While Wilsonville’s housing needs analysis may just be getting started, there are plenty of local residents who already know exactly what should be done.

Wilsonville currently has the highest percentage of multifamily residential dwellings in the metro area, with roughly 57 percent of housing stock composed of apartments, condominiums and row houses.

Many local homeowners are not pleased with that trend. They see an influx of apartments as a negative that brings with it increasingly crowded schools, traffic congestion and escalating demands on public services.

“I’m the father of four children,” Wilsonville resident Phil Resbrook told the Wilsonville City Council July 15. “We moved here when our twins were born. We were escaping Portland, and schools were an important consideration for us, so it’s important to us that those things remain. I love this community, but I’m not sure I agree with the direction of the community.”

The city’s housing needs analysis complies with a statewide planning goal, which addresses the needs of local communities and requires that cities maintain an adequate stock of a range of housing.

“It’s a 20-year plan for housing to really identify what Wilsonville has and what we estimate our needs will be to accommodate 20 years of growth,” said Planner Katie Mangle. “That’s what this is really about.”

Together with consultants from private planning firm EcoNorthwest, city of Wilsonville staff members are in the midst of compiling data on the city’s existing housing stock, land supply and possible future trends in housing, lending and other variables that affect where people live and in what types of homes.

This, in turn, will guide the city in planning for future growth (i.e., what type of housing and how much). This spring, city staff and consultants spent time gathering raw housing data. From now through September, they expect to expand their work to analyze Wilsonville’s future needs based on that data.
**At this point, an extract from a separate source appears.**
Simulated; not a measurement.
{"material": "amorphous Zr₈₇Hf₁₃ oxide", "nominal_atomic_percent": {"Hf": 4.33, "O": 66.67, "Zr": 29.0}, "how_its_cells_were_made": "The learned potential PET-MAD-S 1.6 cooled 6 melts of about 100 atoms (starting temperature 3500 to 4100 K) at 76 to 260 K/ps, with its pressure corrected to DFT's, to 45% of their starting temperature, and then to 300 K in a few ps. VASP, in r²SCAN+rVV10 without spin, then relaxed each glass's atoms and volume at 0 K. Springs kept the hot anions from pairing. So fast a quench leaves more disorder than a real glass has, and the composition may really crystallise or unmix.", "cell": "Number 2 of 6. One cell's values scatter about the glass's.", "atoms_in_the_cell": {"Hf": 5, "O": 68, "Zr": 29}, "structure": {"method": "A learned potential's quench, last relaxed in r²SCAN+rVV10 by our DFT code.", "cubic_cell_side_angstrom": 10.84, "positions_angstrom": {"Hf": [[6.9, 6.27, 8.32], [8.9, 3.11, 5.29], [4.26, 3.59, 9.95], [2.07, 1.94, 0.95], [4.29, 8.5, 3.75]], "O": [[5.18, 6.73, 4.07], [9.83, 9.63, 7.2], [2.37, 0.09, 0.02], [4.42, 3.63, 6.07], [8.78, 0.74, 9.27], [7.68, 4.88, 4.66], [10.27, 9.35, 4.09], [0.2, 1.7, 10.73], [5.83, 10.55, 0.04], [6.92, 2.53, 5.48], [0.18, 2.59, 5.69], [2.27, 6.75, 0.08], [9.35, 10.78, 1.02], [9.15, 3.33, 0.0], [2.55, 7.39, 8.07], [2.25, 1.66, 6.84], [5.09, 6.7, 9.27], [8.08, 10.71, 3.33], [8.4, 6.92, 6.92], [2.85, 5.73, 2.67], [2.15, 4.03, 4.68], [1.49, 9.9, 6.59], [10.05, 5.03, 5.12], [10.83, 7.37, 5.98], [5.21, 4.51, 0.67], [4.01, 8.94, 10.14], [6.32, 3.37, 9.46], [0.74, 3.34, 1.9], [7.33, 6.78, 10.38], [7.52, 1.96, 1.35], [4.36, 1.99, 8.58], [6.47, 8.74, 8.66], [0.47, 9.08, 1.52], [4.9, 7.59, 1.59], [2.94, 2.17, 2.83], [6.56, 4.59, 7.25], [5.63, 9.89, 3.56], [2.07, 7.93, 4.2], [7.6, 5.01, 1.91], [3.26, 4.53, 8.42], [9.32, 7.15, 1.47], [3.02, 9.42, 2.3], [1.35, 5.44, 6.69], [7.45, 9.54, 6.07], [0.68, 0.89, 2.34], [9.14, 8.9, 9.72], [9.0, 1.0, 5.65], [10.83, 6.77, 8.61], [4.04, 1.96, 0.28], [5.6, 6.87, 6.71], [6.77, 0.78, 7.47], [9.66, 2.76, 3.4], [0.15, 1.06, 8.32], [0.58, 3.99, 8.49], [8.37, 7.58, 3.83], [5.88, 1.5, 3.25], [0.99, 9.15, 9.58], [9.1, 3.46, 7.29], [2.39, 3.95, 0.01], [8.73, 5.39, 8.94], [0.07, 5.54, 10.74], [4.85, 1.03, 5.57], [5.23, 4.25, 3.62], [4.05, 8.99, 5.7], [7.29, 9.01, 1.4], [4.04, 10.2, 8.02], [1.61, 0.54, 4.63], [0.16, 5.87, 2.98]], "Zr": [[2.34, 3.63, 6.76], [1.0, 2.44, 3.82], [1.25, 9.77, 3.33], [4.48, 2.51, 4.11], [8.9, 5.76, 3.2], [1.7, 5.67, 9.2], [5.95, 2.6, 7.41], [9.01, 8.37, 5.57], [10.41, 10.56, 10.08], [9.67, 1.9, 1.52], [7.2, 3.71, 0.46], [4.18, 0.26, 9.88], [9.15, 9.02, 2.25], [1.26, 6.1, 4.68], [2.3, 8.77, 0.42], [0.11, 0.62, 6.39], [9.94, 2.71, 9.04], [4.47, 8.1, 7.87], [6.61, 0.12, 1.94], [9.38, 6.89, 10.29], [6.95, 0.43, 5.04], [7.9, 10.1, 8.12], [4.77, 5.69, 2.25], [1.33, 5.23, 1.4], [0.82, 8.41, 7.66], [5.96, 8.27, 10.81], [3.31, 10.83, 6.32], [5.85, 5.23, 5.4], [9.98, 5.47, 7.18]]}}, "density": {"method": "The volume that VASP's r²SCAN+rVV10 gave after the learned potential's quench.", "known_error": "It was 4% from the measured density (root mean square) in 45 oxide glasses and dense films.", "g_per_cm3": 6.03}, "thermal_conductivity": {"method": "Calculated by the harmonic theory of Allen and Feldman, in r²SCAN+rVV10 without spin, by our plane-wave PAW DFT code. That relaxed the cell's atoms again at its volume, to 0.003 eV/Å, and found its force constants by perturbation theory, at 500 eV and Γ. They were interpolated to 4×4×4 wavevectors, with the long-ranged forces of the Born charges. A mode's diffusivity sums its couplings to the others by the heat flux, and we gave that sum's delta function a Gaussian's standard deviation of 1.1 meV, which is four spacings of the lower half of the modes. The modes have Bose–Einstein statistics, and the structure is frozen at every temperature. Anharmonicity, the long free paths of sound waves, any electrons' heat and a film's interfaces are left out.", "known_error": "It usually reads low, and it failed its check on films. For about 55 bulk oxide glasses at room temperature, it gave a median 0.8 of the measured value, and 0.65 to 1.1 for eight in ten. About a quarter of those were measured as diffusivities, which we multiplied by our own heat capacities. For 19 oxide and nitride films the median was 0.8 too, but that range was 0.5 to 1.6, and it predicted the changes between one laboratory's films no better than assuming none. In–Zn and In–Ga–Zn oxides read 0.45 to 0.75, and no oxide of Hf or Zr could be checked. Other temperatures are nearly unchecked, and the cold values can be much lower still, as Si₃N₄'s was at 100 K.", "at_300_k_w_per_m_k": 1.02, "along_x_y_and_z_at_300_k_w_per_m_k": [0.955, 0.988, 1.12], "by_temperature_w_per_m_k": {"100 K": 0.482, "150 K": 0.694, "200 K": 0.844, "250 K": 0.948, "300 K": 1.02, "400 K": 1.11, "500 K": 1.16, "600 K": 1.19}}, "dielectric_response": {"method": "Perturbation theory in r²SCAN+rVV10 by our DFT code, on a shifted 2×2×2 mesh, with the ions' part from the harmonic modes at Γ. One soft mode can dominate that part in a cell.", "known_error": "These weren't themselves checked against measurements. In 356 oxide cells both constants were a median 2% above those of a method in VASP, whose static constant erred by about 25% against measured oxides. That one was 1.6 to 1.8 times too high for five of nine films with much La or Zr, and only 0.4 to 0.6 of the four highest measured constants, those of Nb₂O₅, SrTa₂O₆, LaLuO₃ and a bismuth borate.", "electronic_dielectric_constant": 4.7, "static_dielectric_constant": 22.6, "mean_born_charges_e": {"Hf": 4.98, "O": -2.59, "Zr": 5.21}}, "notes_on_the_results": {"remarks": ["1 of the 6 melts showed Bragg peaks at first, and ended amorphous only when cooled again, faster."]}, "run_times": ["r²SCAN+rVV10 relaxation, perturbation theory with a field and Allen–Feldman sums in our DFT code (102 atoms): 628 s on 16 vCPUs (AMD EPYC)."]}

One of the most unpopular aspects of state goals requires cities to achieve density of eight or more dwelling units per acre for new developments.

To give a sense of that figure, consider that the new Brenchley Estates development in Wilsonville will contain more than 750 apartments and single-family homes at full buildout. This provides roughly 12.1 units per acre on 59 acres of land. Not all of those 59 acres of land are buildable, and so the true density figure is higher.

Data compiled as part of the study thus far shows that Wilsonville is experiencing historically faster growth than other cities in the metro area, spurred in large part by the city’s role as an economic hub along Interstate 5. Its population is just as diverse as other metro area cities, and Wilsonville boasts a larger percentage of young, employed residents and a higher-than-average percentage of single-person households.

The figures are one thing. Determining what the future will look like is another matter entirely. Will Wilsonville continue to attract jobs at its current rate? Will current demographic trends continue apace?

“There’s a considerable debate in the planning community over whether current trends will continue in the future,” said Bob Parker, a planner with EcoNorthwest.

Parker noted that if existing trends hold true, Wilsonville can expect to see a growing proportion of retirees, younger single adults and Latino households in future decades.

Many local residents, however, feel Wilsonville currently is on the wrong track with respect to housing. They would like to see the recent explosion in multifamily housing reversed and replaced with a similar emphasis on larger lots and single-family homes as the Frog Pond area on the east side of Wilsonville was planned and built.

They point to 2012 figures that show Wilsonville now has the highest percentage of multifamily housing in the metro area, with 57 percent. This compares with 12 percent in Happy Valley, 22 percent in West Linn, 25 percent in Sherwood and 31 percent in Lake Oswego.

City Councilor Scott Starr said Metro planning policies emphasizing density have led to the current imbalance in Wilsonville, which is known more for its high-tech companies and entrepreneurs than demographics that show falling per-capita income and homeownership rates.

“We need to be strategic about what we’re looking for and what we desire,” Starr said. “That will be the answer to what happens over the next few years. If we want to change the trend or do something different, it’s going to have to be because of the policies we put in place for the types of housing we have. Is it any surprise that Wilsonville per-capita income is going down when we have all these apartments going in? No. It’s up to us now to decide how we want to tweak the bar graphs that you’ve shown us. It’s not the market — that’s all I’m trying to say. It’s what we created.”